Not wanting kids and not liking it when they behave poorly does not mean that you are 'not good with kids'. They are two separate things. I like kids. I'm good with kids. I don't want any kids. Ever. And I groan when I see someone bring a small child into a theatre, a restaurant, or any other closed public venue because 90% of the time they will make an unholy terror out of themselves and everyone else will suffer. 'Get them OUT OF HERE until they can behave themselves,' I want to yell at the parents. It's vile.
I respect the parents that have well-behaved children, and I admire them. And it's part of my job in a public place to recognize that it is a public place and there are certain uses for certain places. If it bothers me that children are shrieking and chasing each other in a library, that's their problem and I have every right to be annoyed. But if it bothers me that children are shrieking and chasing each other in a public park, that's my problem and I need to get over it. In the same manner, children who want their parents' attention aren't doing anything wrong. It's in their nature to seek out affection from the people that are, for better or worse, the center of their world. It's not the kids' fault that the parents are poor hosts and ignore you for them. It is a shame that the kids will probably turn out to be poor hosts in the future, though.

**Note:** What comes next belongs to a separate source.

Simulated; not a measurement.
{"step": "ScHBr2* + H* → ScBr2* + H2*", "face": "Al₃Sc(111)", "about": "Part of a network of reactions for the thermal atomic layer deposition of Al3Sc on itself. The slab was cut from the crystal at rev-vdW-DF2's lattice (a = 4.094 Å), and is 7.3 Å thick, with its lowest 50% of atoms held and Al and Sc outermost. In rev-vdW-DF2 it had the lowest surface energy of 9 endings of 5 low-index faces that aren't polar, each in its smallest cell, at chemical potentials midway between those of the film's equilibria with its two neighbouring solids. In rev-vdW-DF2's tests of this slab with Cl, CO and an adatom, a finer k-mesh than the energies' moved an energy of adsorption by up to 0.03 eV (2.3%), a wider cell (where the site was the same) by 0.04 eV (2.8%), and more held layers by 0.11 eV (7.6%), where the percentages are of those energies' mean size.", "method": "Plane-wave PAW DFT in our DFT code. rev-vdW-DF2 made the structures and vibrations, from starts that learned potentials proposed, and r²SCAN+rVV10, optB88-vdW and RPBE are single points on those structures. optB88-vdW is close kin to rev-vdW-DF2, so their agreement shows little, and RPBE has no dispersion, so it binds large fragments too weakly. A star marks what is adsorbed. Each fragment is alone in its cell on a clean face, where a film that grows is crowded and rough. Energies are electronic, with no zero-point energy unless they say so. The slab is Al48Sc16, with its lowest 32 atoms held, in a cell of 1.16 nm² by 22.5 Å, with a dipole correction. Its k-mesh is 2×2 shifted for structures and 3×3 shifted for energies, which are extrapolated from a Gaussian smearing of 0.2 eV. Each energy had a search for lower electronic states. rev-vdW-DF2's also tested for a magnet, and the other methods have spin only where it found one. Reactants and products are each at their lowest found, and apart, from runs that aren't among those timed here. For a metal complex that any cycle doses, a whole silane, H2, O2, O3 and N2O, that is only among the forms in which it lands from the gas. Atoms count as bonded within 1.22 times the sum of their covalent radii plus 0.1 Å, and hollows of different stacking aren't told apart.", "search": "The learned potential PET-MAD began 18 scans and 40 guesses with the bonds half made, and refined the lowest, which it also tried at 24 other places. Another learned potential climbed from 32 copies of the lowest tops. DFT tried 2 of the lowest paths, and a lower one may exist. Moves between sites and conformers are taken to be faster than the step. One calculator jumped between all these structures, which is the likely cause of any warning on its trajectory's energy.", "known_errors": ["Against 15 barriers of small molecules on Ru, Rh, Ir and NiAl, derived from measurements (three are those of functionals that match molecular beams, one of them RPBE), the mean absolute error was 0.41 eV (46% of the mean size) in rev-vdW-DF2, 0.50 (55%) in r²SCAN+rVV10, 0.35 (39%) in optB88-vdW and 0.16 (18%) in RPBE. On average rev-vdW-DF2 put the 7 from the gas 0.56 eV (77%) too low, the 5 splittings on the surface 0.29 eV (31%) too low and the 3 recombinations 0.28 eV (22%) too high. In rev-vdW-DF2, 29 differences between them of over 0.2 eV (0.87 on average) were 58% off, and 86% had the right sign. So rev-vdW-DF2 missed our pass mark (0.2 eV and 25%, with differences under 50% off and 85% right in sign). RPBE met it. Trends between faces are barely tested. No measured case had a halogen, a precursor or a large ligand, or was on Mo or a silicide.", "In all 26 whole reactions that were checked against tabulated enthalpies (of metal halides, carbonyls and RuO₄), all four methods put the way from the gaseous precursor to the film too far uphill, by a mean 1.6 to 1.9 eV a molecule (47% to 57% of the mean size). Their spread doesn't show this error, and how it's shared among the steps is unknown.", "A random 162 steps were searched again on PET-MAD alone, about three times as hard and from another seed. In rev-vdW-DF2 its top was over 0.1 eV lower (about 14% of a typical barrier) in 24, and that much higher in 11. Only 10 of the lower ones were converged saddles that lead to the products, and those were at most 0.5 eV lower.", "As a test of the program alone, VASP made r²SCAN+rVV10 single points on the same structures for 83 steps of smaller fragments without spin. Its barriers differed from our DFT code's by a mean 0.003 eV (0.5% of their mean size), and by at most 0.01."], "outcome": "The top is a saddle that was converged on DFT's forces, with a negative curvature along its mode. DFT relaxations from its two sides gave the structures before and after it. It's the highest point of a path of several stages, not all of which DFT followed.", "top_above_the_reactants_eV": {"rev-vdW-DF2": 0.86, "r²SCAN+rVV10": 0.92, "optB88-vdW": 0.9, "RPBE": 0.84, "range": "0.08 eV, 9% of their mean size (0.06 eV without RPBE)"}, "reaction_energy_eV": {"rev-vdW-DF2": 0.5, "r²SCAN+rVV10": 0.58, "optB88-vdW": 0.53, "RPBE": 0.37, "range": "0.21 eV, 42% of their mean size (0.08 eV without RPBE)", "signs": "agree"}, "rates": {"about": "By transition-state theory, at kT/h over the highest in free energy of the top and the two sides, with no tunnelling, diffusion or count of equivalent paths. Where two fragments meet, a constant is per site, and is to be multiplied by both coverages. The adsorbate's atoms vibrate harmonically on a rigid slab, with imaginary modes and those under 50 cm⁻¹ raised to that, which understates the entropy of what is loosely bound.", "°C": [200, 300, 400], "forward": {"rev-vdW-DF2_zero_point_change_to_the_top_eV": -0.04, "rev-vdW-DF2_prefactor_over_the_top_at_300_°C_per_s": "1.2e+13", "log10_rate_constant_per_s": {"rev-vdW-DF2": [4.3, 5.9, 7.0], "r²SCAN+rVV10": [3.6, 5.3, 6.5], "optB88-vdW": [3.9, 5.5, 6.7], "RPBE": [4.5, 6.0, 7.1], "range": [0.9, 0.7, 0.6], "range_without_RPBE": [0.7, 0.6, 0.5]}}, "backward": {"rev-vdW-DF2_zero_point_change_to_the_top_eV": -0.1, "rev-vdW-DF2_prefactor_over_the_top_at_300_°C_per_s": "1.2e+12", "log10_rate_constant_per_s": {"rev-vdW-DF2": [9.4, 9.8, 10.1], "r²SCAN+rVV10": [9.5, 10.0, 10.3], "optB88-vdW": [9.2, 9.7, 10.0], "RPBE": [8.2, 8.9, 9.3], "range": [1.3, 1.1, 1.0], "range_without_RPBE": [0.3, 0.3, 0.3]}}}, "in_rev-vdW-DF2": {"apart": {"ScHBr2*": "Sc to 3 Al and 2 Sc; Br to 1 Sc (×2); H to 1 Al and 1 Sc", "H*": "H to 2 Al and 1 Sc", "ScBr2*": "Sc to 3 Al and 2 Sc; Br to 1 Sc (×2)", "H2*": "H to 1 Sc (×2)"}, "along_the_path": {"before": {"eV_against_the_top_on_the_structures_mesh": -0.59, "parting_Sc1–H4_Å": 2.11, "forming_H4–H5_Å": 2.1, "bonded": "Sc to 3 Al and 3 Sc; Br to 1 Sc (×2); H to 1 Al and 1 Sc (×2)"}, "top": {"eV_against_the_top_on_the_structures_mesh": 0.0, "parting_Sc1–H4_Å": 2.05, "forming_H4–H5_Å": 1.03, "bonded": "Sc to 3 Al and 1 Sc; Br to 1 Sc (×2); H to 1 Sc"}, "after": {"eV_against_the_top_on_the_structures_mesh": -0.27, "parting_Sc1–H4_Å": 2.23, "forming_H4–H5_Å": 0.78, "bonded": "Sc to 3 Al and 2 Sc; Br to 1 Sc (×2)"}}, "at_the_top": {"bonds_to_the_slab_Å": {"Sc1–Al(s)": [2.83, 2.85, 2.85], "Sc1–Sc(s)": [3.71], "Br2–Sc(s)": [2.79], "Br3–Sc(s)": [2.78], "H4–Sc(s)": [2.1]}, "own_bonds_Å": {"Sc1–Br2": 2.62, "Sc1–Br3": 2.62, "Sc1–H4": 2.05, "Sc1–H5": 2.07}, "bader_charge_e": -0.65, "bader_charges_e": {"Sc1": 1.43, "Br2": -0.68, "Br3": -0.69, "H4": -0.4, "H5": -0.32}, "work_function_eV": {"clean": 4.43, "with_it": 4.54}, "d_band_centre_of_the_bonded_atoms_when_clean_eV": 1.95, "largest_move_of_a_slab_atom_Å": 0.33, "wavenumbers_cm-1": "588i 37 40 65 86 95 106 173 226 244 414 607 825 1151 1346", "structure_Å": "Sc1 0.00 0.00 1.89; Br2 2.21 -1.13 2.73; Br3 -2.15 -1.24 2.72; H4 0.83 1.80 1.34; H5 0.11 2.06 2.03; Sc(s) 0.04 3.17 -0.03; Al(s) 0.04 -1.89 -0.24; Al(s) -1.62 0.88 -0.26; Al(s) 1.66 0.86 -0.26; Sc(s) 2.87 -1.69 0.07; Sc(s) -2.82 -1.70 0.06"}}, "doubts": ["Some of these results are doubtful; see the notes after them."], "notes_on_the_results": {"doubts": ["Just after this saddle the step's new bond is made and its old one hasn't fully parted, so this is only one of its stages. Another may be higher than was found."]}, "run_times": ["a search for a fragment's poses with the learned potential PET-MAD (68 atoms): 351 s on 16 vCPUs (AMD EPYC).", "a search for a step's saddles with the learned potential PET-MAD (69 atoms): 1,168 s on 16 vCPUs (AMD EPYC).", "rev-vdW-DF2 search for a saddle and its ends in our DFT code, with the learned potential PET-MAD choosing the steps (69 atoms): 770 s on 16 vCPUs (AMD EPYC).", "rev-vdW-DF2 relaxation of a slab in our DFT code (64 atoms): 17 s on 16 vCPUs (AMD EPYC).", "rev-vdW-DF2 single point on a slab in our DFT code, with a search for lower electronic states, 3 runs (64 to 69 atoms): 12 to 188 s each on 16 vCPUs (AMD EPYC).", "r²SCAN+rVV10 single point on a slab in our DFT code, with a search for lower electronic states, 2 runs (64 to 69 atoms): 69 to 71 s each on 16 vCPUs (AMD EPYC).", "optB88-vdW single point on a slab in our DFT code, with a search for lower electronic states, 2 runs (64 to 69 atoms): 24 to 29 s each on 16 vCPUs (AMD EPYC).", "RPBE single point on a slab in our DFT code, with a search for lower electronic states, 2 runs (64 to 69 atoms): 20 to 25 s each on 16 vCPUs (AMD EPYC).", "searches for saddles and their ends with a learned potential, and not DFT (69 atoms): 35 s on one shared H100.", "rev-vdW-DF2 force constants of an adsorbate by finite differences in our DFT code (69 atoms): 179 s on 16 vCPUs (AMD EPYC)."]}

I'm child-free, and it infuriates me that strangers feel entitled to ask me things like "When are you two going to start a family?" and whatnot. It's better with younger people. It's worse with older people. That's true for a lot of things, though.
As far as kids themselves? Kids are great. They are easy to convince into silliness. I have to watch the sarcasm around them (I've worked most with little kids and they don't 'get' sarcasm until later) but they are almost always bubbly and friendly.
They give great hugs. They remember things that you said side-handed, figuring they'd forget. They are always thinking, and always learning. They get just as restless as you do on a glorious summer day while stuck in the classroom. There is nothing like the wholehearted cheer you can get from a classroom of little ones when you tell them we're going outside for today's class. They take you back to the basics of what you know, and while the "but why?" can be infernally maddening, it also makes you think, too. And you're always teaching them, and teaching something is the best way to know it better, yourself.
They're very good at surprises, both good and bad.
In all, kids are pretty great. I like other peoples' kids. I like them a lot. I can't wait for my brothers to have a few kids of their own. I just don't want any of my own.